In the most recent incident, a 52-year-old tourist guide was fatally attacked by a herd of elephants on Friday in the town of Pulpally in the forested Wayanad region, local media reported.

Thousands of people blocked roads in the town on Saturday and vandalised a vehicle belonging to the forest department to protest against the incident, with police resorting to baton charging to disperse the crowd, reports said.

Environmental activists, however, blame deforestation as the root cause of the problem, saying elephants are being driven off their natural habitat into more built-up areas.

At a meeting on Saturday convened by state Chief Minister Pinarayi Vijayan, it was decided that 250 "advanced cameras" will be installed along forest borders and wildlife corridors to monitor the movement of animals.

Nearly 55% of Kerala, a state of 35 million people, is covered by forest, according to the Forest Survey of India's 'India State of Forest Report 2021'.

"The chief minister has also ordered round-the-clock patrolling of state forests," Vijayan's office said in a statement on Saturday.

At least 67 people died in wild elephant attacks in Kerala between 2020 and 2022, Deputy Forest Minister Ashwini Kumar Choubey said in parliament in December.

Environmental activist N Badusha says "massive degradation of forests" in the region is affecting the elephant population.

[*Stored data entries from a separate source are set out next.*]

Machine-learning estimates for real and hypothetical materials (not calculations)

SnSe2 in P63mc, hexagonal, aluminum substitutional on tin by an ML model of the study of a defect (r2SCAN+rVV10, against HSE06's band edges) (remark: further charges may be stable) → defect formation energy for a midgap Fermi level, minimized over the allowed atomic chemical potentials 0.73 eV
ordered Sn0.125Ge0.875Te in R3m, rhombohedral, interstitial strontium atom by an ML model of the study of a defect (r2SCAN+rVV10, against HSE06's band edges) (remark: further charges may be stable) → defect formation energy for a midgap Fermi level, minimized over the allowed atomic chemical potentials 3.65 eV
ZnAl10O16 in R3m, rhombohedral, manganese substitutional on zinc, defect formation energy minimized over growth conditions by ML-r2SCAN with HSE06 band edges (remark: further charges may be stable) → defect formation energy E^f for a mid-gap Fermi level -0.10 eV
Si2BAs in I-42d, interstitial F by an ML model of the study of a defect (r2SCAN, against HSE06's band edges) (remark: further charges may be stable) → defect formation energy for a midgap Fermi level, minimized over the allowed atomic chemical potentials 3.04 eV
BaHgSe2 in Pmc21, N on Se's site, in the growth that favours it most by ML-r2SCAN+rVV10 with HSE06 band edges (remark: further charges may be stable) → defect formation energy E^f for a mid-gap Fermi level 4.15 eV
Sb4Se3S3 in Pmc21, F on Se's site, in the growth that favours it most by ML-r2SCAN+rVV10 with HSE06 band edges (remark: further charges may be stable) → defect formation energy E^f for a mid-gap Fermi level 0.33 eV
Cs2AgSb in Cmcm, orthorhombic, molybdenum substitutional on antimony, defect formation energy minimized over growth conditions by ML-r2SCAN+rVV10 with HSE06 band edges (remark: further charges may be stable) → defect formation energy E^f for a mid-gap Fermi level 3.64 eV
Sr16Be4Zn13P22 in P1, triclinic, phosphorus on the strontium site, defect formation energy minimized over growth conditions by ML-r2SCAN+rVV10 with HSE06 band edges (remark: further charges may be stable) → defect formation energy E^f for a mid-gap Fermi level 2.15 eV
MgLaGaO4 in Cmcm, orthorhombic, lanthanum on the magnesium site, defect formation energy minimized over growth conditions by ML-r2SCAN with HSE06 band edges (remark: further charges may be stable) → defect formation energy E^f for a mid-gap Fermi level 1.55 eV
LiCa3SiSe4Br3 in P63, As on Se's site by an ML model of the study of a defect (r2SCAN, against HSE06's band edges, with one trapped carrier's self-interaction removed) (remark: further charges may be stable) → defect formation energy for a midgap Fermi level, minimized over the allowed atomic chemical potentials 1.30 eV
NaMgMn5Be12O19 in P-1, O vacancy, in the growth that favours it most by ML-r2SCAN with HSE06 band edges (remark: further charges may be stable) → defect formation energy E^f for a mid-gap Fermi level 2.40 eV
ZnZrNb2O8 in P2, monoclinic, magnesium substitutional on zirconium, defect formation energy minimized over growth conditions by ML-r2SCAN with HSE06 band edges (remark: further charges may be stable) → defect formation energy E^f for a mid-gap Fermi level 0.80 eV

"Habitats of wild animals have shrunk, forcing them to enter human settlements for food and water," he said.

Kerala's forest minister said last year that Wayanad's elephant population had dropped to just 1,920 from 3,322 in 2017, local media reported. In Kerala state as a whole, the number of elephants more than halved between 2017 and 2023 to just 2,386, according to a census conducted by Kerela's forest department, reports said.

In other measures announced by the chief minister on Saturday, "neighbourhood-level WhatsApp groups" and public address systems will be used in Kerala to warn people about the movement of wild animals and alert them to any danger.